LMAO! Test results are in

by mevirginia 5 Replies latest jw friends

  • mevirginia
    mevirginia

    This Thread Has Moved To:

    http://www.jehovahs-witness.com/forum/thread.asp?id=35056&site=3

    SORRY FOR THE INCONVIENCE

    LMAO!

    Test results are in

    I heard this on the news last night, thought it was funny. It took a team of researchers to put this one on the books.

    There seems to be no end to the knowledge one can obtain these days by attending a university to extend ones education.

    Results of recent studies on the consumption of alcohol and the effects it has on ones attractiveness to the opposite sex are in.

    It has now been shown that 4 beers or 2 glasses of wine will make the opposite sex (or same if gay) appear more attractive.

    Students and their professors conducted studies at a university.

    The research also indicates there is a down side however. As the effects of the alcohol wear off, so does the attractiveness. ...Go Figure

    Edited by - mevirginia on 21 August 2002 1:16:8

  • mevirginia
  • COMF
    COMF

    I'm applying for grant money to fund research into the effect of multiple orgasms on interpersonal relationships.

  • notperfectyet
    notperfectyet

    I think the same brillliant team of researchers came up with this one too........I wonder if they have any Grant money left?

    -----------------------------------------------------------------------------------------------------------------------------------------------

    Due to increasing products liability litigation, American liquor manufacturers have accepted the FDA's suggestion that the following warning labels be placed immediately on all varieties of alcohol containers: WARNING: The consumption of alcohol may leave you wondering what the hell happened to your bra. WARNING: The consumption of alcohol may make you think you are whispering when you are not. WARNING: The consumption of alcohol is a major factor in dancing like a retard. WARNING: The consumption of alcohol may cause you to tell your friends over and over again that you love them.

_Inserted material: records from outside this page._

CaF2(110) on BeO(10-10) by ML-r²SCAN+rVV10 with HSE06 band edges => valence band offset (film relative to the substrate) -2.1 eV
LiNbO3(11-20) on SrCN2(01-12) by ML-r²SCAN+rVV10 with HSE06 band edges => valence band offset (film relative to the substrate) -2.0 eV
SrTiO3(100) on SnO2(100) by ML-r²SCAN+rVV10 with HSE06 band edges => valence band offset (film relative to the substrate) 0.9 eV
BaSi2O5(100) on cubic SrZrO3(100) by ML-r²SCAN+rVV10 with HSE06 band edges => valence band offset (film relative to the substrate) -1.8 eV
ZrS2(0001) on KErTe2(10-11) by ML-r²SCAN+rVV10 with HSE06 band edges (remark: 4f levels left out) => valence band offset (film relative to the substrate) -1.4 eV
P42/nmc Zn3P2(100) on Fm-3m Mg2Sn(111), fit 2 by ML-r²SCAN+rVV10 with HSE06 band edges => valence band offset (film relative to the substrate) -0.4 eV
RbLuO2(10-14) on NdSF(001) by ML-r²SCAN+rVV10 with HSE06 band edges (remark: 4f levels left out) => valence band offset (film relative to the substrate) 0.1 eV
ZnGa2O4(100) on SnO(001) by ML-r²SCAN+rVV10 with HSE06 band edges => valence band offset (film relative to the substrate) -3.7 eV
ScPdSb(110) on Rb2Te(111) by ML-r²SCAN+rVV10 with HSE06 band edges => valence band offset (film relative to the substrate) 2.3 eV
Mg2Ge(111) on Nd2S3(101) by ML-r²SCAN+rVV10 with HSE06 band edges (remark: 4f levels left out) => valence band offset (film relative to the substrate) 1.5 eV
Ca2Ta2O7(100) on RuAs2(101) by ML-r²SCAN+rVV10 with HSE06 band edges => valence band offset (film relative to the substrate) -1.4 eV
I-42d CuBS2(110) on Pnma Sb2Se3(100) by ML-r²SCAN+rVV10 with HSE06 band edges => valence band offset (film relative to the substrate) -0.1 eV
LaLuO3(100) on KErTe2(0001) by ML-r²SCAN+rVV10 with HSE06 band edges (remark: 4f levels left out) => valence band offset (film relative to the substrate) -3.5 eV
KLaTe2(11-20) on monoclinic BiVO4(010) by ML-r²SCAN+rVV10 with HSE06 band edges => valence band offset (film relative to the substrate) 2.3 eV
SrF2(111) on La2Zr2O7(110) by ML-r²SCAN+rVV10 with HSE06 band edges => valence band offset (film relative to the substrate) -2.8 eV
ε-GaSe(0001) on CdTe(110), fit 3 by ML-r²SCAN+rVV10 with HSE06 band edges => valence band offset (film relative to the substrate) 0.0 eV
Co3O4(110) on MgAl2Se4(0001) by ML-r²SCAN+rVV10 with HSE06 band edges => valence band offset (film relative to the substrate) -1.3 eV
SrS2(001) on Ho2O3(100) by ML-r²SCAN+rVV10 with HSE06 band edges (remark: 4f levels left out) => valence band offset (film relative to the substrate) 2.5 eV
Fd-3m MgRh2O4(110) on P41212 SiO2(001) by ML-r²SCAN+rVV10 with HSE06 band edges => valence band offset (film relative to the substrate) 2.6 eV
SrTiO3(100) on TlCl(100), fit 2 by ML-r²SCAN+rVV10 with HSE06 band edges => valence band offset (film relative to the substrate) -1.1 eV
R3m InSe(0001) on C2/m Ga2O3(100) by ML-r²SCAN+rVV10 with HSE06 band edges => valence band offset (film relative to the substrate) 2.3 eV
WO3(001) on La2Hf2O7(110) by ML-r²SCAN+rVV10 with HSE06 band edges => valence band offset (film relative to the substrate) -1.2 eV
Mg3NF3(100) on SrSe(100) by ML-r²SCAN+rVV10 with HSE06 band edges => valence band offset (film relative to the substrate) -1.2 eV
Pnma NaMgF3(010) on Fd-3m C(100) by ML-r²SCAN+rVV10 with HSE06 band edges => valence band offset (film relative to the substrate) -3.3 eV
I4/mmm Sr2ZnN2(001) on P4/nmm SrHCl(001) by ML-r²SCAN+rVV10 with HSE06 band edges => valence band offset (film relative to the substrate) 4.3 eV
Zn2SnO4(001) [spinel (100)] on SrIn2P2(10-10) by ML-r²SCAN+rVV10 with HSE06 band edges => valence band offset (film relative to the substrate) -3.2 eV
KAuO2(011) on Rb2TeCl6(111) by ML-r²SCAN+rVV10 with HSE06 band edges => valence band offset (film relative to the substrate) 0.7 eV
SrS(100) on ZnAl2Se4(100), fit 2 by ML-r²SCAN+rVV10 with HSE06 band edges => valence band offset (film relative to the substrate) 2.1 eV
4H SiC(11-20) on F-43m GaSb(111)A by ML-r²SCAN+rVV10 with HSE06 band edges => valence band offset (film relative to the substrate) -1.5 eV
trigonal SiO2(10-10) on MnTiO3(0001) by ML-r²SCAN+rVV10 with HSE06 band edges => valence band offset (film relative to the substrate) -2.2 eV
cubic HfO2(111) on Ba2MgWO6(111) by ML-r²SCAN+rVV10 with HSE06 band edges => valence band offset (film relative to the substrate) -1.5 eV
InVO4(011) on SnO2(100) by ML-r²SCAN+rVV10 with HSE06 band edges => valence band offset (film relative to the substrate) 0.0 eV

WARNING: The consumption of alcohol may lead you to believe that ex-lovers are really dying for you to telephone them at four in the morning. WARNING: The consumption of alcohol may make you think you can logically converse with other members of the opposite sex without spitting. WARNING: The consumption of alcohol may make you think you have mystical Kung Fu powers, resulting in you getting your ass kicked. WARNING: The consumption of alcohol may cause you to roll over in the morning and see something really scary. WARNING: The consumption of alcohol is the leading cause of inexplicable rug burns on the forehead, knees and lower back. WARNING: The consumption of alcohol may create the illusion that you are tougher, smarter, faster and better looking than most people. 
     WARNING: The consumption of alcohol may lead you to believe you're invisible or worse, bulletproof! WARNING: The consumption of alcohol may lead you to think people are laughing WITH you. WARNING: The consumption of alcohol may cause a disturbance in the time-space continuum, whereby gaps of time may seem to literally disappear. WARNING: The consumption of alcohol may cause pregnancy. WARNING: The consumption of alcohol is the number one factor in having a coyote date. WARNING: the consumption of ackahol may Mack you tink you can tipe real gode. 
  • Solace
    Solace

    OMG So Funny....

    Seriously, I found this all out in high school.

  • Shutterbug
    Shutterbug

    Has anyone ever heard the old Willie Nelson song which goes "I never went to bed with an ugly woman, but I've sure woke up with a few.